Hash functions are commonly used for verifying data integrity and cryptographic purposes. In this article, I will implement the widely-used SHA-256 hash function and examine why it is irreversible (i.e., why the original value cannot be restored).

The conclusion is that the irreversibility of hash functions is achieved through information loss.

The Rust implementation of SHA-256 for this article is available here:

https://github.com/akira-19/algorithms_rust/tree/main/sha-256

The Flow of SHA-256

The irreversibility of SHA-256 can be understood by analyzing its flow. Let’s hash the string "msg" as an example.

First, convert the string msg into its character codes (hexadecimal representation).
Next, format the message into a 64-byte block. Add 0x80 just after the original message, and append the binary length of the original message to the last 8 bytes of the block.

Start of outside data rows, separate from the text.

Surrogate-model predictions

ML-predicted HSE06 predicts that a defect pair of phosphorus on the hafnium site and nitrogen on the oxygen site in ferroelectric orthorhombic HfO<sub>2</sub> has an association energy (N<sub>O</sub><sup>•••</sup> + P<sub>Hf</sub><sup>•</sup> ⇌ (N<sub>O</sub>-P<sub>Hf</sub>)<sup>••••</sup>, positive if bound) of 1.51 eV.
Estimated by a model fitted to DFT

Ag(001) on LaGaO3(010) (orthorhombic perovskite structure) | surrogate r²SCAN+rVV10 (remark: this method failed a lab check: a work of adhesion's change between two substrates) | work of separation W_sep 1.49 J m-2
In place of calculations or measurements, all entries below give a machine-learned model's estimate of what the named method would yield. Some random noise has been added.

ML-estimated HSE06 predicts the neutral-pair binding energy (positive when the pair is more stable than its separate neutral parts) for the nearest-neighbour configuration of Ru on the Zn sublattice and P substituting for Zn in wurtzite ZnO to be 0.8 eV.
For reference, the ML-estimated HSE06 defect-defect binding energy for interstitial Mo and the Ag_Ga substitutional defect in adjacent positions in the GaP (F-43m) lattice (remark: all defects neutral) is 2.5 eV.
In ML-estimated HSE06, the pair stabilization energy (energy saved by combining two neutral defects into a neutral complex) associated with a vacancy on the Si sublattice as a nearest neighbour of one Cd atom in place of a host Si atom in Si2N2O (Cmc21) is 3.8 eV.
ML-estimated HSE06 predicts the pair binding energy (energy of the isolated neutral defects minus that of the neutral pair) for LaAlO3 with the Co_Al substitutional defect sitting right next to the V_O defect to be 1.39 eV.
Result for the nearest-neighbour pair of S substituting for Te and an extra Nb atom between lattice sites in ZnTe (F-43m), ML-estimated HSE06 level, neutral binding energy (referenced to the two isolated neutral defects, positive if pairing is favoured): 0.4 eV.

Since msg is 3 bytes, its binary length is 24 bits, represented as 0x18 in hexadecimal. Pad the gap between 0x80 and the message length with zeros.
Split the 64-byte block into 4-byte segments. For example, the first segment 6d 73 67 80 becomes 6d736780 (in decimal: 1836279680).

Calculate the value W, which includes irreversible processing. A part of sample Rust code snippet is as follows.

 fn calc_w(msg: [u32; 16]) -> [u32; 64] {
   let mut w = vec![0; 64];

   for i in 0..16 {
       w[i] = msg[i];
   }

   for i in 16..64 {
       w[i] = lower_sigma_1(w[i - 2])
           .wrapping_add(w[i - 7])
           .wrapping_add(lower_sigma_0(w[i - 15]))
           .wrapping_add(w[i - 16]);
   }

   w
 }

 fn lower_sigma_1(x: u32) -> u32 {
   rotr(x, 17) ^ rotr(x, 19) ^ shr(x, 10)
 }

 fn rotr(x: u32, n: u32) -> u32 {
   (x >> n) | (x << (32 - n))
 }

 fn shr(x: u32, n: u32) -> u32 {
   x >> n
 }

The calc_w function calls the lower_sigma_1 function, which in turn calls rotr. Let’s visualize how this works.

As an example, let x = 31 and n = 3. In binary, 31 is 11111. Since x and n are unsigned 32-bit integers, x is represented as 000...000011111 (27 leading zeros).
The operation x >> n shifts x to the right by n bits, adding 000 to the left and removing the last 111.
Similarly, x << (32 - n) shifts x to the left by 32 - 3 = 29 bits. The first three bits become 111, followed by zeros.
Finally, the bitwise OR of steps 6 and 7 results in a value like 111000...0011.

The information loss occurs in the shr operation. In step 6, the bits shifted out to the right cannot be recovered.

Additionally, in lower_sigma_1, the operation rotr(x, 17) ^ rotr(x, 19) results in information loss. To simplify, this process involves XORing 10000 shifted right by 1 bit with 10000 shifted right by 2 bits, yielding 01000 ^ 00100 = 00000. This result could also originate from an original value of 00000, making the original value unrecoverable.

By repeating such operations, it becomes impossible to restore the original value.